Eclipse the Eclipse?

Here’s a new poem from Bert Biscoe, Cornish poet, songwriter, mover, shaker and getter of things done. Bert wrote it at the end of the day which had been heralded as one when we would experience a partial eclipse of the sun. Bert reports: “In Truro it was a bit of a damp squib; the light adopted a slightly steely quality, as if it was about to rain, and the gulls were stirred to great anxiety overhead. Many shops closed and staff stood around in the street. Then we all trooped off to our meetings and our counters and our commerce.”
     By way of background, Bert adds: “Passmore Edwards was a Victorian philanthropist who made a couple of fortunes and built libraries, convalescent homes and schools – many of which still stand and are much used throughout Cornwall today.”
     I remember as a boy spending hours in the Passmore Edwards Library in Liskeard, borrowing the adventure yarns of G.A. Henty, the “Biggles” stories by Captain W.E. Johns about the heroic air ace, and the Leslie Charteris tales of The Saint, dashing adventurer and doer of good. Art Snell was the librarian, and he told me that the first volume of Edward Gibbon’s Decline and Fall of the Roman Empire was often borrowed but the next 5 volumes stayed on their shelf.
     Edward Gibbon was Member of Parliament for Liskeard from 1774-80. This was thanks to Edward Eliot (the main character in The Miner & the Viscount) whose wife Catherine was Gibbon’s cousin.
     Here is Bert Biscoe’s poem:

 

A break in the monotonous day

From Eclipse Street we step through philanthropic doors

Flanked by grandly composed declarations in marble

Of generosities – we talk and think thanks under-tongue,

Inward, least spoken gratitudes, slight quips of breath,

Marked for Octavius and Passmore –

Such men may never grace the Lodge again!

 

Engineers wrought plastic art to break the great wall

Between Library and Education, Dream and Occupation,

And we stride past catalogued shelves,

Through carousels of earnest commendation –

A civilian copse of titles chanted –

Light from flourished stairwell glass defies eclipse

And austerity dries the lips of book-worn maids

Outcast by despots of digital modernisation –

I stand-to and seek a face, recognition,

A faded eye, one who,

From some distant exchange long-passed,

Mouths ‘Hello!’ over supervisory epaulette –

We each blink a question, resign

Response, accountants cluck, indicators

Flicker, Time consumes librarian-prey,

And marks threaten a second already

Blemished sheet ‘Upstairs!’ I turn away!

 

The stairs pass borough arms stained by donor’s will,

Each Cornish town’s tale etched in mystic creature

And Herald’s bridges, castles, harbours, fields –

At halfway first-floor-landing Cornish light illumines

Cornish cities set in Victorian glass, they flood ‘Old School –

Trurra Tech!’ and its young artisans’ technical minds –

Masterly voices echo times’-table and foreign verbs

Decline in shadow – outside, disappointment grasps eclipse,

Imperious spires disperse suited toe-capped officials

And coffee-chatty-patent-heeled shop assistants.

 

Still the fear of established church,

The faithless might again

Erect druidic stones and clasp

The star’s satanic hand and dance – but……

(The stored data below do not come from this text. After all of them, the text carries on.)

DFT results

Hg15Cd16WO16Se16 (space group P1, no. 1) by r2SCAN => ρ 7.79 g/cm3, formation energy with respect to competing phases 224 meV atom⁻¹, atomization energy per atom 2.46 eV per atom, total DOS at the Fermi energy 0.05 per eV per atom
BiScTe3 (space group R3m, no. 160) by vdW-DF-cx => formation enthalpy -0.71 eV per atom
[DFT (r2SCAN)] corundum-type V2O3 (space group R-3c), -3.6% biaxial strain in the (10-10) plane, other dimensions held: mean density of states in a window of roughly ±0.2 eV centred on E_F = 0.412 states/eV per atom, spin polarization near the Fermi level = 99.76 %, highest spin moment of any atom = 1.606 μB, ΔE vs. the undeformed cell = 40.90 meV atom⁻¹, ⟨σ_∥⟩ (tension positive) = -20.39 GPa; vs experimental value: unstrained V2O3 (R-3c): ordered moment 1.2 μB (for V)
[WC] platinum (Pt) (space group #225), [001] axis strained uniaxially by +1%: mean density of states in a window of roughly ±0.2 eV centred on E_F = 1.813 states/eV per atom, mean Fermi velocity ⟨v_F⟩ = 4.249 10⁵ m/s, free-carrier plasma energy averaged over all directions = 8.769 eV, intraband plasma energy for polarisation parallel to the basal plane = 8.766 eV, ħω_p,c = 8.774 eV, ⟨ρλ⟩ (orientational average) = 3.470 10⁻¹⁶ Ω m²; vs experimental value: unstrained Pt (Fm-3m): plasma energy 5.1 eV, plasma energy 5.15 eV (Drude fit by eye to infrared optical constants), plasma energy 6.6 eV (300 K, infrared Drude fit)
[hybrid DFT (HSE06)] AgAuSn8 (space group C222): mean density of states in a window of roughly ±0.2 eV centred on E_F = 0.406 states/eV per atom
[rev-vdW-DF2] dinickel boride (Ni₂B) (space group #140), under biaxial strain of +1% in the (001) plane: mean density of states in a window of roughly ±0.2 eV centred on E_F = 0.638 states/eV per atom
[r2SCAN+SOC] AlGa₄N₂Sb₃ (space group #160): mean density of states in a window of roughly ±0.2 eV centred on E_F = 0.196 states/eV per atom
[optB88-vdW] CuIr (space group #166): mean density of states in a window of roughly ±0.2 eV centred on E_F = 1.228 states/eV per atom, mean Fermi velocity ⟨v_F⟩ = 3.554 10⁵ m/s, free-carrier plasma energy averaged over all directions = 6.799 eV, intraband plasma energy for polarisation parallel to the basal plane = 7.452 eV, ħω_p,c = 5.253 eV, ⟨ρλ⟩ (orientational average) = 5.522 10⁻¹⁶ Ω m²
[BEEF-vdW] PdPtTa₂ (space group #38), keeping the Zr₂PtPd lattice: mean density of states in a window of roughly ±0.2 eV centred on E_F = 1.256 states/eV per atom, mean Fermi velocity ⟨v_F⟩ = 2.238 10⁵ m/s
[DFT (r2SCAN)] NbTa2C2 (space group R-3m): mean density of states in a window of roughly ±0.2 eV centred on E_F = 0.300 states/eV per atom, free-carrier plasma energy averaged over all directions = 5.233 eV, intraband plasma energy for polarisation parallel to the basal plane = 4.608 eV, ħω_p,c = 6.299 eV, ⟨ρλ⟩ (orientational average) = 13.04 10⁻¹⁶ Ω m², basal-plane ρλ = 16.00 10⁻¹⁶ Ω m²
Simulation summary

[HSE06] Li2Mg2P3O9N [P213], S on O's site, site 12b at 0.01 0.89 0.21: transition level above valence band (+1/0) = 1.54 eV, transition level below conduction band (+1/0) = 5.91 eV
First-principles data

IrTeBr (R3m, rhombohedral) / r²SCAN+rVV10 / formation energy -0.30 eV per atom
Calculated properties

According to r2SCAN+rVV10, Fe3PbGe2 (P-6m2) has a net magnetic moment μ of 1.23 μ_B/atom. According to RPA@r2SCAN, GaB2NAs2 (P3m1, #156) has a formation enthalpy of -0.28 eV atom⁻¹. According to r2SCAN+D3(BJ), MgVI4 (R-3m, #166) ([11-20] axis strained uniaxially by +1.2%) has a maximum local spin moment of 2.824 Bohr magnetons, an energy difference ΔE with respect to the unstrained lattice of 0.742 meV per atom and a σ (uniaxial, tension positive) of 0.590 GPa. According to PET-OMAD-S (machine-learned potential), Ta2O5 (Cmmm, #65) (at 3 GPa) has a G_VRH of 65.81 GPa, a polycrystalline Young's modulus (Hill) of 180.6 GPa, a Hill-averaged Poisson ratio of 0.372, an isotropic aggregate VP of 6.470 km s⁻¹, a polycrystalline transverse sound velocity of 2.921 km s⁻¹ and a θD from elastic constants of 411.0 K. In the lab, Ta2O5 (phase not stated) shows a shear modulus of 58 GPa (effective C44 of textured sputtered film, surface acoustic waves), a Young's modulus of 116 GPa (film, ion-beam sputtered, 150 nm on fused silica, nanoindentation continuous stiffness), a Poisson's ratio of 0.23 (deposited film), a longitudinal speed of sound of 4.8 km/s (textured sputtered film, surface acoustic waves) and a transverse speed of sound of 2.6 km/s (textured sputtered film, surface acoustic waves).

These boroughs’ stamps impress our cards,

A photographic light of pinhole failure

Brightens, order shrouds we sheep, our fold –

The town returns to cold stairs climbed,

Colleagues gather in the Medium Room:

We begin our essential discourse of process –

Lights in salaried hearts flicker, hangovers

Wash over brown memories between trees

Through tumbled inner woods, talk turns

To technicalities, we trade our bargained time.